This morning I piled a wriggling heap of children and coats and scarves and blankets into the car and battled the snowy roads to attend our Church’s Mother’s Group. Oh goodness what a gasping breath of life-saving air. The children, who have been cooped up in snowy weather for several days, exulted in running laps around the room, crayons dangling from their hands and crackers crunching in their mouths and under their feet, jumping, giggling, and living life with their little disciple friends. Disciples – that’s what they are: souls on a journey toward their God. We watched them play and talked about how we, their mothers, have been entrusted with their care, their formation, their way.
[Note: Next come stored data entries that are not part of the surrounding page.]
PuBrF$_2$ (Cmcm) by r2SCAN shifted to the HSE06 gap -> RI at 589 nm (along a) 1.82, n$_b$(589 nm) 1.97, n (E ∥ c, λ = 589 nm) 1.74
CsScNpS5 (Cmcm) by r2SCAN+rVV10 shifted to the HSE06 gap -> RI at 589 nm (along a) 2.69, n$_b$(589 nm) 2.48, n (E ∥ c, λ = 589 nm) 2.88
C$_6$H$_{12}$O$_4$·H$_2$O (C2) by r2SCAN+rVV10 shifted to the HSE06 gap -> 589 nm refractive index along an indicatrix axis inclined at 41° to a 1.56, n$_b$(589 nm) 1.57, principal refractive index at 589 nm (axis inclined 28° to c) 1.59
Bi$_2$ZnF$_{12}$ (P$\bar{1}$) by r2SCAN+rVV10 shifted to the HSE06 gap -> principal refractive index at 589 nm (axis inclined 30° to c) 1.66, principal refractive index at 589 nm (12° from b) 1.67, 589 nm refractive index along an indicatrix axis inclined at 42° to a 1.68
CuFeCrO$_4$ (P4$_1$22) by r2SCAN+U shifted to the HSE06 gap -> RI at 589 nm (polarization ⊥ c) 2.24, n (E ∥ c, λ = 589 nm) 2.12
LaTcO4Cl (C2/m) by r2SCAN shifted to the HSE06 gap -> n$_b$(589 nm) 1.88, 589 nm refractive index along an indicatrix axis inclined at 10° to a 2.02, principal refractive index at 589 nm (axis inclined 24° to c) 2.07
LiAc2USe6 (R3) by r2SCAN+rVV10 shifted to the HSE06 gap -> RI at 589 nm (polarization ⊥ c) 2.87, n (E ∥ c, λ = 589 nm) 2.82
EuBiW$_2$O$_9$ (Pnma) by r2SCAN shifted to the HSE06 gap -> RI at 589 nm (along a) 2.08, n$_b$(589 nm) 2.16, n (E ∥ c, λ = 589 nm) 2.08
Pt$_3$P$_2$S$_8$ (P$\bar{3}$m1) by r2SCAN+rVV10 shifted to the HSE06 gap -> RI at 589 nm (polarization ⊥ c) 2.62, n (E ∥ c, λ = 589 nm) 2.77
Li$_2$Tl$_2$PuS$_4$ (C2/m) by r2SCAN shifted to the HSE06 gap -> principal refractive index at 589 nm (axis inclined 10° to c) 2.83, n$_b$(589 nm) 3.16, n (λ = 589 nm, E nearly ⊥ bc) 3.10
Na3Mn3GeO8 (C2/m) by r2SCAN+U shifted to the HSE06 gap -> 589 nm refractive index along an indicatrix axis inclined at 58° to a 1.76, principal refractive index at 589 nm (axis inclined 26° to c) 1.98, n(589 nm, E nearly ⊥ ac) 2.14
melanothallite (Cu$_2$OCl$_2$) by r2SCAN shifted to the HSE06 gap -> RI at 589 nm (along a) 2.07, n$_b$(589 nm) 2.23, n (E ∥ c, λ = 589 nm) 2.25
C$_{11}$H$_{14}$N$_2$O$_4$S (P2$_1$) by r2SCAN+rVV10 shifted to the HSE06 gap -> 589 nm refractive index along an indicatrix axis inclined at 28° to a 1.69, n$_b$(589 nm) 1.69, principal refractive index at 589 nm (axis inclined 19° to c) 1.91
Fr2K2OI2 (I4/mmm) by r2SCAN+rVV10 shifted to the HSE06 gap -> RI at 589 nm (polarization ⊥ c) 1.79, n (E ∥ c, λ = 589 nm) 1.96
Zr$_3$Pd$_4$Bi$_4$ (I$\bar{4}$2m) by r2SCAN shifted to the HSE06 gap -> RI at 589 nm (polarization ⊥ c) 5.40, n (E ∥ c, λ = 589 nm) 4.25
Cs$_2$VI$_2$Cl$_4$ (Immm) by r2SCAN+U+rVV10 shifted to the HSE06 gap -> RI at 589 nm (along a) 1.74, n$_b$(589 nm) 1.82, n (E ∥ c, λ = 589 nm) 1.58
Rb3Ti2Cl9 (Cmc21) by r2SCAN+U+rVV10 shifted to the HSE06 gap -> RI at 589 nm (along a) 1.82, n$_b$(589 nm) 1.80, n (E ∥ c, λ = 589 nm) 1.85
AgCoSe2 (R-3m) by r2SCAN shifted to the HSE06 gap -> RI at 589 nm (polarization ⊥ c) 4.48, n (E ∥ c, λ = 589 nm) 4.74
Ca$_2$Cu$_3$O$_4$Br$_2$ (I4/mmm) by r2SCAN shifted to the HSE06 gap -> RI at 589 nm (polarization ⊥ c) 2.26, n (E ∥ c, λ = 589 nm) 1.82
Ba$_5$Nd$_8$Mn$_4$O$_{21}$ (I4/m) by r2SCAN+U shifted to the HSE06 gap -> RI at 589 nm (polarization ⊥ c) 2.08, n (E ∥ c, λ = 589 nm) 2.04
Gd$_2$NiO$_4$ (I4/mmm) by r2SCAN+U shifted to the HSE06 gap -> RI at 589 nm (polarization ⊥ c) 2.18, n (E ∥ c, λ = 589 nm) 2.28
RbGdMnO$_3$ (Cmcm) by r2SCAN+U shifted to the HSE06 gap -> RI at 589 nm (along a) 1.94, n$_b$(589 nm) 1.83, n (E ∥ c, λ = 589 nm) 1.93
KPO3NH3 (P21/c) by r2SCAN shifted to the HSE06 gap -> n$_b$(589 nm) 1.50, n (λ = 589 nm, E nearly ⊥ ab) 1.54, 589 nm refractive index along an indicatrix axis inclined at 4° to a 1.54
CuSnF$_6$ (P$\bar{1}$) by r2SCAN shifted to the HSE06 gap -> 589 nm refractive index along an indicatrix axis inclined at 50° to a 1.46, principal refractive index at 589 nm (35° from b) 1.48, principal refractive index at 589 nm (axis inclined 55° to c) 1.49
Tl$_3$LaTm$_2$Se$_6$ (C2/m) by r2SCAN+rVV10 shifted to the HSE06 gap -> RI at 589 nm (along a) 2.95, n$_b$(589 nm) 2.95, index of refraction at 589 nm for light polarized perpendicular to the ab-plane 3.07
GaV$_2$O$_5$ (C2/c) by r2SCAN+U shifted to the HSE06 gap -> n (λ = 589 nm, E nearly ⊥ ab) 2.17, n$_b$(589 nm) 3.44, 589 nm refractive index along an indicatrix axis inclined at 5° to a 3.60
C$_{16}$H$_{12}$N$_4$S$_2$ (P$\bar{1}$) by r2SCAN+rVV10 shifted to the HSE06 gap -> 589 nm refractive index along an indicatrix axis inclined at 31° to a 1.70, principal refractive index at 589 nm (23° from b) 2.28, principal refractive index at 589 nm (axis inclined 32° to c) 2.45
NaLaP4O12 (P21/c) by r2SCAN shifted to the HSE06 gap -> n$_b$(589 nm) 1.58, RI at 589 nm (along a) 1.59, index of refraction at 589 nm for light polarized perpendicular to the ab-plane 1.61
Fr2Ga2As2Se (C2/m) by r2SCAN+rVV10 shifted to the HSE06 gap -> n (λ = 589 nm, E nearly ⊥ ab) 3.00, 589 nm refractive index along an indicatrix axis inclined at 9° to a 3.37, n$_b$(589 nm) 3.38
AuCrSe2 (R-3m) by r2SCAN shifted to the HSE06 gap -> RI at 589 nm (polarization ⊥ c) 3.86, n (E ∥ c, λ = 589 nm) 3.71
Ge$_2$WF$_8$ (P$\bar{1}$) by r2SCAN+U+rVV10 shifted to the HSE06 gap -> 589 nm refractive index along an indicatrix axis inclined at 22° to a 1.72, principal refractive index at 589 nm (36° from b) 1.76, principal refractive index at 589 nm (axis inclined 35° to c) 1.81
CsK$_2$Sn$_2$Br$_7$ (Imm2) by r2SCAN+rVV10 shifted to the HSE06 gap -> RI at 589 nm (along a) 2.66, n$_b$(589 nm) 2.18, n (E ∥ c, λ = 589 nm) 2.05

Entrusted: to confer a trust upon; to put into the care or protection of someone.
We let the words of John Paul II sink into our hearts:
The moral and spiritual strength of a woman is joined to her awareness that God entrusts the human being to her in a special way. Of course, God entrusts every human being to each and every other human being. But this entrusting concerns women in a special way - precisely by reason of their femininity - and this in a particular way determines their vocation.
The moral force of women, which draws strength from this awareness and this entrusting, expresses itself in a great number of figures of the Old Testament, of the time of Christ, and of later ages right up to our own day.
A woman is strong because of her awareness of this entrusting, strong because of the fact that God "entrusts the human being to her", always and in every way, even in the situations of social discrimination in which she may find herself. This awareness and this fundamental vocation speak to women of the dignity which they receive from God himself, and this makes them "strong" and strengthens their vocation.
Thus the "perfect woman" (cf. Prov 31:10) becomes an irreplaceable support and source of spiritual strength for other people, who perceive the great energies of her spirit. These "perfect women" are owed much by their families, and sometimes by whole nations.
(John Paul II - Muleris Dignitatem, on the Dignity and Vocation of Women)
Two hours later, we packed the kids, crayons, crackers, scarves, and coats and we each headed home. Fortified. We are strong not because we are ourselves, but because we have been entrusted with His power, His strength, His vocation. Vocation: from the Latin vocare -- to call. We do not choose our vocation; no, we are called. We are beckoned. And if we echo Mary’s fiat and we say yes to life and yes to mother and yes to all the love and pain and joy and tears and triumph that wrestle in our hearts as we wrestle through each day… we say yes to a life of dignity, a life infused with His grace.